> [EXERCISE DESCRIPTION]: The text below on a PostgreSQL trigger-based audit log says that the columns of the audit log table may vary. Explain in one or two sentences why they may do so and what role the columns chosen by the writer have.

> [TEXT SEGMENT]:
PostgreSQL Trigger-Based Audit Log

Published in

Israeli Tech Radar

10 min readOct 5, 2023

If your app has data that is editable by users, you’ll probably want to keep a log of those changes. There are many approaches to doing so, some are more frowned upon than others. Of course, I am not here to frown but to show you a little thing I did (then, you can frown at me in the comments).

The Stack and the Actors

(TLDR: React, Python (fastapi, sqlalchemy), PostgreSQL)

We have a web app built using React and a Postgres database. The web app shows case studies, each may contain some series, and each series contains images. The user is able to edit all of those. They can add a new case study, change a case study name or any metadata on the image, delete it, and so on.

Upon such a change, a client will make an API call to our FastAPI Python server which will execute the database query to create, update, or delete an entry in its corresponding database table.

Now we want to also log those changes.

Get to Work

Let’s start by creating an audit log table:

CREATE TABLE IF NOT EXISTS audit_log (
    id serial PRIMARY KEY,
    table_name TEXT,
    record_id TEXT,
    operation_type TEXT,
    changed_at TIMESTAMP DEFAULT now(),
    changed_by TEXT,
    original_values jsonb,
    new_values jsonb,
);

Of course, the columns may vary according to the needs, but here’s what I went with as a baseline:

id: a serial key of the entry.
table_name: the name of the table in which the update occurred.
record_id: the id of the entry in the changed table.

> [SOURCE MATERIAL]:

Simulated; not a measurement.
{"formula": "KNaHgS2", "space_group": "Cmme", "property": "refractive index and optical absorption", "method": {"name": "r²SCAN+rVV10 by independent particles, moved to HSE06's gap, without excitons, local fields, phonons or spin–orbit coupling", "program": "dft", "known_error": "In our tests on 54 crystals with direct gaps over 1.2 eV, it missed the refractive index measured below the gap by 3% on average, while Abbe numbers were about a quarter too high, and absorption near the edge was often only half the measured."}, "notes": ["If p, d or f levels of Hg form a band edge, spin–orbit coupling mixes them, which can brighten a weak or forbidden transition, though not one that parity forbids, and can shrink the spread between polarisations.", "The onsets share the error of HSE06's gap. In our tests on 150 semiconductors to which it gave 1 to 4 eV, HSE06 missed the measured gap by 0.3 eV on average, and was up to about 1 eV too narrow in ionic ones.", "The remaining notes are on the crystal's structure and ground state.", "The gap in r²SCAN+rVV10 is typically 20 to 30% too narrow, by our tests."], "values": {"refractive_index_at_long_wavelengths": 2.1, "electronic_permittivity": 4.41, "refractive_index_at_589_nm": 2.21, "refractive_index_at_589_nm_by_polarisation": {"along a": 2.07, "along b": 2.34, "along c": 2.21}, "birefringence_at_long_wavelengths": 0.231, "birefringence_at_589_nm": 0.277, "abbe_number": 13, "onset_of_direct_absorption_at_1_per_μm_eV": 3.58, "onset_above_band_gap_eV": 0.48, "onset_of_direct_absorption_at_10_per_μm_eV": 3.92, "direct_absorption_at_589_nm_per_μm": 0, "efficiency_of_an_ideal_solar_cell_0.5_μm_thick_by_direct_absorption_percent": 1.1}, "structure": {"cell": {"a": 6.314, "b": 14.165, "c": 5.979}, "sites": [["K", "4g", 0, 0.25, 0.2745], ["Na", "4a", 0.25, 0, 0], ["Hg", "4d", 0, 0, 0.5], ["S", "8m", 0, 0.1235, 0.7575]], "relaxed_in": "r²SCAN+rVV10", "starting_structure": "a calculated one from the Alexandria database"}, "ground_state": {"method": "r²SCAN+rVV10", "program": "dft", "energy_above_hull_meV_per_atom": 30, "magnetic_order": "none"}, "notes_on_the_results": {"notes": ["Every transition is moved up by 0.67 eV, which makes the least direct gap 3.14 eV, as in HSE06. The band gap in HSE06 is 3.09 eV, and without phonons nothing is absorbed between the two.", "The transition across r²SCAN+rVV10's least direct gap, at Γ, is forbidden or nearly so: its Kane energy 2|p|²/m is under 0.01 eV. The first transition at that point whose mean Kane energy is 1 eV or more lies 0.62 eV higher.", "Direct absorption that is under 1 per μm, but can still matter in a thick piece, begins at the least direct gap of 3.14 eV.", "Some polarisation reaches 1 per μm at 3.48 eV, and at 3.88 eV all of them do, a spread of 0.40 eV. By axis, it is first reached at 3.60 eV along a, 3.48 eV along b and 3.88 eV along c.", "Up to 10 eV, the mean ε₂, smoothed by 0.1 eV, has peaks of 7.4 at 5.9 eV and 3.6 at 8.6 eV.", "Sunlight (AM1.5G) offers 1.4 mA/cm² above the band gap of 3.09 eV, of which a film 500 nm thick on a mirror, with no reflection at its front, absorbs 0.4. With only the radiative loss of a perfect absorber with that gap, a film's efficiency would be 1.1%."]}, "run_times": {"this_property": ["HSE06 single point with band energies (10 atoms, 36 k-points, bands at 5 k-points): 17 s on 16 vCPUs (Intel Xeon).", "r²SCAN+rVV10 single point with independent-particle optics (10 atoms, 64 k-points, 32-point k-mesh for the optics, 99 bands, k·p interpolation between the k-points): 52 s on 4 vCPUs (Intel Xeon).", "r²SCAN+rVV10 single point with independent-particle optics (10 atoms, 64 k-points, 1 k-point for the optics, 19 empty bands): 24 s on 4 vCPUs (Intel Xeon).", "Together these used 9.6 vCPU-minutes."]}}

> [SOLUTION TO THE EXERCISE]: The columns may vary because they depend on the needs. The ones the writer went with serve as a baseline.